It is not very hard to see why mainstream America keeps belittling Noam Chomsky as an “extremist”:
“On the eve of the 2000 elections, about 75% of the electorate regarded it as a game played by rich contributors, party managers, and the PR industry, which trains candidates to project images and produce meaningless phrases that might win some votes. Very likely, that is why the population paid little attention to the ‘stolen election’ that greatly exercised educated sectors. And it is why they are likely to pay little attention to campaigns about alleged fraud in 2004. If one is flipping a coin to pick the King, it is of no great concern if the coin is biased.
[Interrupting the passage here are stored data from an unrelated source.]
RaAg2Ta2O7 [Immm] by ML-HSE06 => estimated energy band gap 2.8 eV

Learned estimates of DFT results for materials that may not exist (not first-principles results):

We ran ML-r²SCAN on Sn5AuGe (space group #156) and found that its room-temperature resistivity is 35 μΩ·cm.
When a (110)-oriented SrKP surface (space group #129) is calculated with ML-r²SCAN, the VBM depth below vacuum is 2.5 eV.
When amorphous 36.1In2O3–39.5SiO2–15SnO2–9.5ZnO (mol%) is calculated with ML-r2SCAN with HSE06's shift (remark: a learned potential made the glass; this method failed a lab check), the predicted E_g (Tauc) is 2.9 eV.
When AgFe2Pm2S7 (space group #14) is calculated with ML-evGW0 (remark: 4f levels left out), the predicted E_gap is 0.8 eV.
At the ML-r2SCAN level, LiCu2NbTe4 (space group P-42m) shows a G of 12.6 GPa. At the ML-r2SCAN level, CH7F5N6O2S (space group P-1, No. 2) shows an electron band mass of 8.7 m0. At the ML-r2SCAN with HSE06's shift level, amorphous As0.49Te0.09S0.42 (remark: a learned potential made the glass; this method failed a lab check) shows an estimated Tauc optical gap of 1.43 eV. According to ML-r2SCAN, GdAlBe2O5 (space group Cc, No. 9) (remark: without LO-TO splitting) has a maximum zone-center phonon frequency (no LO-TO splitting) of 949 cm⁻¹. According to ML-r2SCAN, HfO2 covered by Ni3Ag (remark: a learned potential made the glass) has a rigid work of separation of 1.10 J m-2. At the ML model of a dielectric-dependent hybrid with spin–orbit coupling level, β-AlIn0.5Ga0.5O3/β-Al0.75Ga1.25O3 on β-Al0.5Ga1.5O3(010) (remark: this method failed a lab check) shows a band offset VBM(β-AlIn0.5Ga0.5O3) − VBM(β-Al0.75Ga1.25O3) of -0.03 eV. At the ML-r2SCAN+rVV10 level, ML GaSe in contact with ZrSiTe shows an unrelaxed W_sep of 0.25 J m-2. According to ML-r2SCAN, H in Ni at 800 K has an intergranular segregation free energy of -0.27 eV. According to ML-r2SCAN, TlCuMnS3 (space group P21/m) has an estimated E_g of 0.00 eV. At the ML-r2SCAN+rVV10 level, Tl2BeCl4 (space group P21, No. 4) shows an effective mass of a hole (m*_h) of 2.07 m0. According to ML-r2SCAN, a dilute Si solute in Pt (space group Fm-3m) has an enthalpy of solution from the pure element of -1.40 eV. According to ML-r2SCAN+U, CdCr2(HfO4)2 (space group C2/c, No. 15) has an electron band mass of 3.5 m0.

A: LuSi2Mo2 has an ML-estimated Debye temperature of 386 kelvin.
A: BaPdIn3 has an ML-estimated Debye temperature of 179 kelvin.
A: Yb3Rh2Ge3 has an ML-estimated Debye temperature of 205 kelvin.
A: Tl2Se3 has an ML-estimated Debye temperature of 130 kelvin.
A: TiBiRu2 (Fm-3m) has an ML-estimated Debye temperature of 297 kelvin.
A: YbAlCu2 has an ML-estimated Debye temperature of 259 kelvin.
Values estimated by a neural network for real and hypothetical materials (not calculations)

ML-r²SCAN+rVV10 run on monolayer phosphorene on Pt3Sn(111) finished: unrelaxed work of adhesion = 2.09 J/m^2
ML-r²SCAN+rVV10 run on Re(0001)/single-layer PdS2 finished: unrelaxed work of adhesion = 3.47 J/m^2
ML-r²SCAN+rVV10 run on VN(100)/single-layer GaS finished: unrelaxed work of adhesion = 0.49 J/m^2
ML-r²SCAN+rVV10 run on Ti(10-11)/single-layer phosphorene finished: unrelaxed work of adhesion = 6.22 J/m^2
ML-r²SCAN+rVV10 run on As(0001)/single-layer Bi2Te3 finished: unrelaxed work of adhesion = 0.28 J/m^2
ML-r²SCAN+rVV10 run on TiC(100)/single-layer BiOI finished: unrelaxed work of adhesion = 0.33 J/m^2
ML-r²SCAN+rVV10 run on TiN(100)/single-layer SnS finished: unrelaxed work of adhesion = 0.74 J/m^2
ML-r²SCAN+rVV10 run on Ru(10-11)/single-layer antimonene finished: unrelaxed work of adhesion = 2.75 J/m^2
ML-r²SCAN+rVV10 run on IrTe2/single-layer Bi2Se3 finished: unrelaxed work of adhesion = 0.29 J/m^2
ML-r²SCAN+rVV10 run on VS2/single-layer MoTe2 finished: unrelaxed work of adhesion = 0.35 J/m^2
ML-r²SCAN+rVV10 run on Ag(111)/single-layer PtSe2 finished: unrelaxed work of adhesion = 0.90 J/m^2
ML-r²SCAN+rVV10 run on monolayer MoS2 on Fe(100) finished: unrelaxed work of adhesion = 1.57 J/m^2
Estimates from a network trained on simulations for known or invented materials (not simulated directly)

[ML-DFT-r2SCAN] Pd3As3Ga2 (Pmmm): ⟨ε2^inter⟩ (800–2500 nm) = 38.3
[ML-DFT-r2SCAN] Y3Au8Ga (R3m): ⟨ε2^inter⟩ (800–2500 nm) = 48.9
[ML-r2SCAN+rVV10] GaMo₃Te₃ (P6₃/m, hexagonal): ⟨ε2^inter⟩ (800–2500 nm) = 3.7
[ML-DFT-r2SCAN] Sc₂NiMgC (P4/mmm, tetragonal): ⟨ε2^inter⟩ (800–2500 nm) = 23.6
[ML-DFT-r2SCAN] Ag₂TaCu₃Pd₇ (Pmmm, orthorhombic): ⟨ε2^inter⟩ (800–2500 nm) = 42.1
[ML-DFT-r2SCAN] Al₄V₂Fe₅Cu₃Ge₁₀ (P2, monoclinic): ⟨ε2^inter⟩ (800–2500 nm) = 32.4
[ML-DFT-r2SCAN] YTm₃In₃Sn₄Mo₂ (P4/mmm, tetragonal): ⟨ε2^inter⟩ (800–2500 nm) = 35.3
[ML-DFT-r2SCAN] TiZrSn (P4/nmm, tetragonal): ⟨ε2^inter⟩ (800–2500 nm) = 29.8
[ML-DFT-r2SCAN] Ta₂InN (P6₃/mmc, hexagonal): ⟨ε2^inter⟩ (800–2500 nm) = 31.6
[ML-DFT-r2SCAN] Mg2Co3In (P-3m1): ⟨ε2^inter⟩ (800–2500 nm) = 31.0
[ML-DFT-r2SCAN] Ba₂CuSn₆Ge₇Pd₃ (I4/mmm, tetragonal): ⟨ε2^inter⟩ (800–2500 nm) = 51.5
[ML-DFT-r2SCAN] CaCo2B2 (Fddd): ⟨ε2^inter⟩ (800–2500 nm) = 29.6
[ML-DFT-r2SCAN] Mn₂Al₃Fe₇Ge₆ (P3̄1m, trigonal): ⟨ε2^inter⟩ (800–2500 nm) = 30.1
[ML-r2SCAN+rVV10] Ba2PdScSb2 (P-6m2): ⟨ε2^inter⟩ (800–2500 nm) = 6.4
[ML-DFT-r2SCAN] ZrZn₅ (P6̄2m, hexagonal): ⟨ε2^inter⟩ (800–2500 nm) = 30.7
[ML-DFT-r2SCAN] Ca₂Ta₅C₆ (R3̄m, rhombohedral): ⟨ε2^inter⟩ (800–2500 nm) = 28.3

Neural-network predictions for possibly hypothetical materials

Sc4Ir2Rh (R-3m) by ML-r2SCAN (remark: probably metallic, and in good metals electrons carry most of the heat) -> theoretical minimum κL 0.763 W/(m·K)
Rb8In7SiAsS18 (Cm) by ML-r2SCAN+rVV10 -> widest gap in the phonon density of states 79 cm⁻¹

Estimates, from a fitted model

For each compound: ML-estimated total thermal conductivity [W/(m K)]; ML-estimated volume per atom [Å³]
Br2CsNa: 0.72, 35
InO3Rh: 8.0, 11.1
Al4GeTe7: 1.15, 31
In4S3Se3: 1.40, 26
C3Rh3Tb (P63/mmc): 11.9, 12.6
Ba4O10Zr3: 2.79, 15.7
P0.05As0.95: 3.98, 23
GeO2Sr: 2.37, 16.8
GeC (germanium carbide): 536, 11.9
ScAg9Te6: 0.281, 24
BaBiPbSe3F: 0.59, 28
Se5Y2Zr (Pnma): 1.29, 23
Hf0.85Zr0.15Ge: 8.3, 18.2
NiSi0.94Ge0.06N2Sm0.02O0.03: 15.0, 10.2
Ba0.59Sr0.41Si2: 14.1, 25
Br0.94F0.06Rb: 1.75, 40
HgxZn1−xSe (x = 0.375)/In0.125Al0.6875Ga0.1875As0.375P0.625 heterojunction on AlP(001) by ML-HSE06 + SOC (remark: this method failed a lab check) -> conduction band discontinuity ΔE_c (positive if higher in the second layer) 0.6 eV
In0.5Al0.5As0.6875P0.3125/germanium heterojunction on GaAs(001) by ML-HSE06 + SOC (remark: this method failed a lab check) -> conduction band discontinuity ΔE_c (positive if higher in the second layer) -0.2 eV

Output of a DFT surrogate for known or invented materials

Calculations on monoclinic Mn1 Sb1 Te4 (No. 12) with ML-r2SCAN+rVV10 yield an interband contribution to ε_2 at 1.25 eV of 21.9.
Calculations on ThNiAs2 (Cmcm) with ML-DFT (r2SCAN) yield an interband contribution to ε_2 at 1.25 eV of 21.1.
Calculations on TiAl3Ag18Pd6Au4 (Pmm2) with ML-DFT (r2SCAN) yield an interband contribution to ε_2 at 1.25 eV of 28.4.
With ML-DFT (r2SCAN), we obtain for rhombohedral Co1 Cu6 Pd4 Pt4 (No. 160) an interband contribution to ε_2 at 1.25 eV of 37.2.
Calculations on trigonal Au8 Ge2 La3 Pb3 Sb2 (No. 157) with ML-DFT (r2SCAN) yield an interband contribution to ε_2 at 1.25 eV of 31.8.
With ML-DFT (r2SCAN), we obtain for monoclinic Ba2 Co2 Sn1 (No. 15) an interband contribution to ε_2 at 1.25 eV of 22.1.
With ML-DFT (r2SCAN), we obtain for MgAg19 (P4/mmm) an interband contribution to ε_2 at 1.25 eV of 1.70.
Calculations on BiO3 (R-3c) with ML-DFT (r2SCAN) yield an interband contribution to ε_2 at 1.25 eV of 3.74.
Calculations on orthorhombic Sb8 Te8 Ti7 V1 (No. 46) with ML-DFT (r2SCAN) yield an interband contribution to ε_2 at 1.25 eV of 20.8.
With ML-DFT (r2SCAN), we obtain for CaLaV2Ni4Ge8 (R3m) an interband contribution to ε_2 at 1.25 eV of 28.9.
Calculations on orthorhombic Fe6 Sr5 W1 (No. 65) with ML-DFT (r2SCAN) yield an interband contribution to ε_2 at 1.25 eV of 19.8.
Calculations on monoclinic Ba2 In3 Ir2 Pt1 (No. 8) with ML-DFT (r2SCAN) yield an interband contribution to ε_2 at 1.25 eV of 23.8.
With ML-DFT (r2SCAN), we obtain for monoclinic Hf1 N5 Ti5 (No. 12) an interband contribution to ε_2 at 1.25 eV of 33.4.
With ML-DFT (r2SCAN), we obtain for HfCuP2 (P4/nmm) an interband contribution to ε_2 at 1.25 eV of 21.6.
With ML-DFT (r2SCAN), we obtain for rhombohedral Ge1 Sc2 Se1 (No. 166) an interband contribution to ε_2 at 1.25 eV of 17.1.
With ML-DFT (r2SCAN), we obtain for Hf3Nb5Zn6Bi2MoRh (Pmm2) an interband contribution to ε_2 at 1.25 eV of 35.1.
With ML-DFT (r2SCAN), we obtain for orthorhombic Sc6 Te2 Zn1 (No. 62) an interband contribution to ε_2 at 1.25 eV of 24.8.
With ML-DFT (r2SCAN), we obtain for tetragonal As3 Ga1 Ir4 Sr2 (No. 115) an interband contribution to ε_2 at 1.25 eV of 27.6.
With ML-DFT (r2SCAN), we obtain for WN (Fm-3m) an interband contribution to ε_2 at 1.25 eV of 24.2.
With ML-DFT (r2SCAN), we obtain for orthorhombic Mn3 Mo1 V4 (No. 47) an interband contribution to ε_2 at 1.25 eV of 30.5.
With ML-r2SCAN+rVV10, we obtain for La6Bi5Te (C2/m) an interband contribution to ε_2 at 1.25 eV of 4.71.
With ML-DFT (r2SCAN), we obtain for La2PdGa (P21/m) an interband contribution to ε_2 at 1.25 eV of 28.7.
Calculations on monoclinic Al3 Cr1 Fe12 Sb3 (No. 8) with ML-DFT (r2SCAN) yield an interband contribution to ε_2 at 1.25 eV of 31.8.
With ML-DFT (r2SCAN), we obtain for Mg3Sc2Cu4Au20 (R3m) an interband contribution to ε_2 at 1.25 eV of 22.4.
With ML-DFT (r2SCAN), we obtain for orthorhombic Mg4 Sn3 (No. 71) an interband contribution to ε_2 at 1.25 eV of 16.5.
With ML-DFT (r2SCAN), we obtain for tetragonal Ag1 In2 Sc1 (No. 139) an interband contribution to ε_2 at 1.25 eV of 39.8.
Calculations on rhombohedral Ge1 Pd8 S3 Se4 (No. 166) with ML-DFT (r2SCAN) yield an interband contribution to ε_2 at 1.25 eV of 22.9.
Calculations on rhombohedral Ir8 Si1 Sn3 Sr8 (No. 160) with ML-DFT (r2SCAN) yield an interband contribution to ε_2 at 1.25 eV of 20.1.
Calculations on orthorhombic Mn1 Os1 Pt1 Zn1 (No. 47) with ML-DFT (r2SCAN) yield an interband contribution to ε_2 at 1.25 eV of 37.6.
With ML-DFT (r2SCAN), we obtain for monoclinic Mg9 Pd3 Y1 (No. 12) an interband contribution to ε_2 at 1.25 eV of 22.6.
Calculations on cubic Ag2 Ga1 Ge10 Sc18 Si5 (No. 216) with ML-DFT (r2SCAN) yield an interband contribution to ε_2 at 1.25 eV of 24.7.
With ML-DFT (r2SCAN), we obtain for orthorhombic Ag8 Ge4 Mn6 Rh3 (No. 62) an interband contribution to ε_2 at 1.25 eV of 30.2.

## TiSb2(101) (I4/mcm)/SbI3(01-12) (R-3) interface
ML-r2SCAN+rVV10 with HSE06 band edges results
remark: this method failed a lab check
electron barrier: 0.7 eV

## Bi3Se4(0001) (R-3m)/Si(100) (Fd-3m) interface
ML-r2SCAN+rVV10 with HSE06 band edges results
remark: this method failed a lab check
electron barrier: 0.5 eV

## HfTe3(001) (P21/m)/ZnS(110) (F-43m) interface, lattice match 2
ML-r2SCAN+rVV10 with HSE06 band edges results
remark: this method failed a lab check
electron barrier: 1.9 eV

## Pm-3m YPt3(110) on Pnma Sr2Si(100), fit 2
ML-r2SCAN+rVV10 with HSE06 band edges results
remark: this method failed a lab check
electron barrier: 0.4 eV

Output of a DFT surrogate for materials that may not exist (not first-principles results):

ML-hybrid DFT (HSE06) predicts that CuTlMnTeHO5 (C2, No. 5) has a reflectance below the gap of 0.128.

ML-r²SCAN+U and HSE06 gives ScCoBi2O6 (C2, No. 5) a reflectance below the gap of 0.169.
ML-r2SCANh gives tetragonal K₂EuP₄O₁₂ (I-4, tetragonal) a largest site-resolved magnetic moment of 7 Bohr magnetons. ML-r2SCAN meta-GGA gives orthorhombic calcium lanthanum oxide (Ca₂La₂O₅) (Cmce, orthorhombic) an electronic zero-frequency reflectivity R(0) of 0.12. ML-r2SCAN meta-GGA predicts that Bi2RhAsS6 (R3) has a modulus of elasticity in tension of 46 GPa. ML-r2SCAN meta-GGA predicts that orthorhombic BaZn₂PoO₂F₄ (Pmn2₁, orthorhombic) has a maximum thickness-shear-mode (TSM) coupling coefficient k² of 5 %.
Estimates, from a fitted model

For each compound: ML-estimated thermal conductivity [W/(m K)]; ML-estimated bulk modulus [GPa]; ML-estimated maximum zone-centre phonon frequency [meV]
gadolinium scandium oxide (Gd₂Sc₂O₇): 2.72, 172, 85.5
Sc₂SeTe₂: 2.05, 44.3, 31.8
sodium lithium bromide (Na₀.₉₈Li₀.₀₂Br): 2.05, 20.6, 19.1
Eu₃P₄S₉: 1.54, 33.6, 61.1
Ti3Pd0.6Au0.4: 12.9, 142, 38.5
B₃EuO₁₀Sr₄: 2.45, 89, 156
Y0.1Zr0.9O1.926: 2.93, 183, 91.9
lanthanum iridium oxide (La₃Ir₅O₁₂): 4.62, 179, 80.6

Estimates from a network trained on simulations (not simulated directly).

[ML-r2SCAN meta-GGA] LaAl(BO3)2 in C2, (010) surface, from the bulk band edges: E_vac − E_VBM = 7.48 eV
[ML-DFT (PBEsol)] tetragonal Eu5Ir2AtCl in I4/mcm: shear modulus of elasticity = 19.4 GPa
[ML-r²SCAN+rVV10 with HSE06 band edges] In2Se3 in Cc, interstitial H, in the growth that favours it most (remark: further charges may be stable): energy of defect formation with the Fermi level at the gap centre = 0.88 eV
[ML-r2SCAN meta-GGA] cubic ZrNbMo4 in F-43m: predicted electronic band gap = 0.00 eV
[ML-r2SCAN meta-GGA] orthorhombic TaIrSc3 in Cmcm, (151) facet: work function = 3.40 eV
[ML-r2SCAN meta-GGA] cubic Sc7Ga24ZrO32 in P-43m, (331) facet: γ_surf = 0.64 J/m²
[ML-r²SCAN+rVV10 with HSE06 band edges] orthorhombic BaTiO3(010)/MgH2(110) heterostructure: ΔEv (BaTiO3 relative to MgH2) = -1.22 eV
[ML-HSE06 hybrid DFT] TlInP2S7 in C2: electronic contribution to the dielectric constant = 5.32
[ML-r2SCAN meta-GGA] La2YTe3AsP2 in Pnma, As and Y on each other's sites, charge: 0: energy cost of swapping two nearby atoms = 1.93 eV
[an ML model of a learned potential] Si18As18Te47S17 glass (at.%): density ρ = 4.16 g/cc
[ML-r2SCAN meta-GGA] tetragonal AmOF in P4/nmm: shear modulus of elasticity = 53 GPa
[ML-r2SCAN meta-GGA] cubic Rb2SnBr6 in Fm-3m, (210) facet: E_vac − E_VBM = 6.82 eV
[ML-r2SCAN meta-GGA] Ba6CrGaSn3Bi2O15 in P-1: formation energy = -2.28 eV atom⁻¹
[ML-DFT (PBEsol)] InRe3N6 in P-62m: compression modulus = 158 GPa
[ML-r²SCAN+rVV10] triclinic B12H10Br4Cd2N4 in P-1: CBM effective mass = 2.19 mₑ
[ML-r2SCAN meta-GGA] tetragonal Ca3GaN3 in P4/mmm: hole effective mass = 0.99 mₑ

Within ML-r2SCAN, Ca$_{2}$MgSe$_{3}$ (space group P$\bar{3}$m1, trigonal) is found to have a static ε$_{r}$ of 12.9.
Crystal & Functional & Unrelaxed work of separation [J/m²] \\
\hline
1L-MoS$_{2}$ in contact with Pd (111) & ML-r2SCAN+rVV10 & 1.46 \\
1L-MoTe$_{2}$ in contact with Al (111) & ML-r2SCAN+rVV10 & 0.43 \\
monolayer α-In2Se3 (octahedral In down) on Pd(100) & ML-r2SCAN+rVV10 & 2.12 \\
1L-antimonene in contact with TaN (110) & ML-r2SCAN+rVV10 & 2.48 \\
1L-MoSe$_{2}$ in contact with ZrSiS & ML-r2SCAN+rVV10 & 0.30 \\
1L-ZrSe$_{3}$ in contact with Ru (11$\bar{2}$0) & ML-r2SCAN+rVV10 & 3.93 \\
1L-WS$_{2}$ in contact with Ca$_{2}$N & ML-r2SCAN+rVV10 & 1.41 \\
1L-Sb$_{2}$Te$_{3}$ in contact with Y (0001) & ML-r2SCAN+rVV10 & 3.94 \\
1L-SnS$_{2}$ in contact with PtTe & ML-r2SCAN+rVV10 & 0.26 \\
monolayer ZrS3 on IrTe2 & ML-r2SCAN+rVV10 & 0.28 \\
monolayer Bi2Te3 on CoSi2(111) & ML-r2SCAN+rVV10 & 0.63 \\
monolayer MoSe2 on Ag(110) & ML-r2SCAN+rVV10 & 0.77 \\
1. monoclinic Sr2Si5N8 (Cc, #9): ML-DFT-r2SCAN maximum piezoelectric coupling k² for the thickness mode 0.17 %
2. monoclinic ZnAlTeSe (Cc, #9): ML-DFT-r2SCAN maximum piezoelectric coupling k² for the thickness mode 0.18 %
3. rhombohedral CuInIrO6 (R3, #146): ML-r2SCAN+U and HSE06 maximum piezoelectric coupling k² for the thickness mode 3.32 %
4. ZrZnNiF8 (I222): ML-r2SCAN and HSE06 maximum piezoelectric coupling k² for the thickness mode 0.08 %
5. Mg2PoO4 (P4122): ML-r2SCAN and PBEsol+U maximum piezoelectric coupling k² for the thickness mode 0.11 %
6. tetragonal AgAlGeS4 (I-4, #82): ML-DFT-r2SCAN maximum piezoelectric coupling k² for the thickness mode 0.73 %
7. tetragonal WOF4 (tungsten oxytetrafluoride) (I4, #79): ML-r2SCAN+rVV10 and r2SCAN maximum piezoelectric coupling k² for the thickness mode 11.14 %
8. cubic HfMg4S3O3 (P-43m, #215): ML-DFT-r2SCAN maximum piezoelectric coupling k² for the thickness mode 1.62 %
9. LaNd15O24 (C2): ML-DFT-r2SCAN maximum piezoelectric coupling k² for the thickness mode 0.03 %
10. tetragonal Zr4Co5As5 (I-4, #82): ML-DFT-r2SCAN maximum piezoelectric coupling k² for the thickness mode 0.11 %
11. Eu7At2F12 (P-6): ML-r2SCAN and HSE06 maximum piezoelectric coupling k² for the thickness mode 0.58 %
12. monoclinic AgSnSeO6 (Cc, #9): ML-r2SCAN and HSE06 maximum piezoelectric coupling k² for the thickness mode 1.46 %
A fitted model's guesses for materials that may not exist

| Compound | Symmetry | Method | Hole effective mass m_p* [m0] |
|---|---|---|---|
| K2Ba2Na6Sb11As3O8 | P-1 | ML-r²SCAN | 1.23 |
| YLiTe2 | P-421m | ML-r2SCAN+rVV10 | 0.54 |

# Values estimated by a neural network for known or invented materials (not calculations)

When monoclinic As2CrO7Rb (P2, #3) is calculated with ML-r2SCAN+U, the E(VB) − E(VB−1) in the spin channel of the valence-band maximum is 0.009 eV.

When monoclinic Br4Fe8NbO16P3 (Cm, #8) is calculated with ML-r2SCAN+U, the E(VB) − E(VB−1) in the spin channel of the valence-band maximum is 0.079 eV.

Predictions of a model fitted to DFT for real and hypothetical materials

We ran an ML model of an optimally tuned hybrid on KNa₃Bi₄O₈ in P3 and found that its predicted electronic band gap is 3.58 eV.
Estimates from a network trained on simulations (not calculations)

SrTiTeO6 in P-31c by ML-r²SCAN (remark: without LO-TO splitting) => highest phonon wavenumber at q = 0 (without LO–TO splitting) 715 cm-1
Bi2O(VO4) in C2/c by ML-r2SCAN+U (remark: without LO-TO splitting) => highest phonon wavenumber at q = 0 (without LO–TO splitting) 852 cm-1
Pt2BaAl in Fm-3m by ML-r²SCAN (remark: without LO-TO splitting) => highest phonon wavenumber at q = 0 (without LO–TO splitting) 284 cm-1
Mn9In4Ga3N4 in Pmmm by ML-r²SCAN (remark: without LO-TO splitting) => highest phonon wavenumber at q = 0 (without LO–TO splitting) 580 cm-1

“In 2000, ‘issue awareness’ - knowledge of the stands of the candidate-producing organizations on issues - reached an all-time low. Currently available evidence suggests it may have been even lower in 2004. About 10% of voters said their choice would be based on the candidate’s ‘agendas/ideas/platforms/goals’; 6% for Bush voters, 13% for Kerry voters (Gallup). The rest would vote for what the industry calls ‘qualities’ or ‘values,’ which are the political counterpart to toothpaste ads. The most careful studies (PIPA) found that voters had little idea of the stand of the candidates on matters that concerned them. Bush voters tended to believe that he shared their beliefs, even though the Republican Party rejected them, often explicitly. Investigating the sources used in the studies, we find that the same was largely true of Kerry voters, unless we give highly sympathetic interpretations to vague statements that most voters had probably never heard.” (my emphasis)
Needless to say, this essay about the 2004 election contains more useful information and meaningful analysis than anything else I’ve seen so far.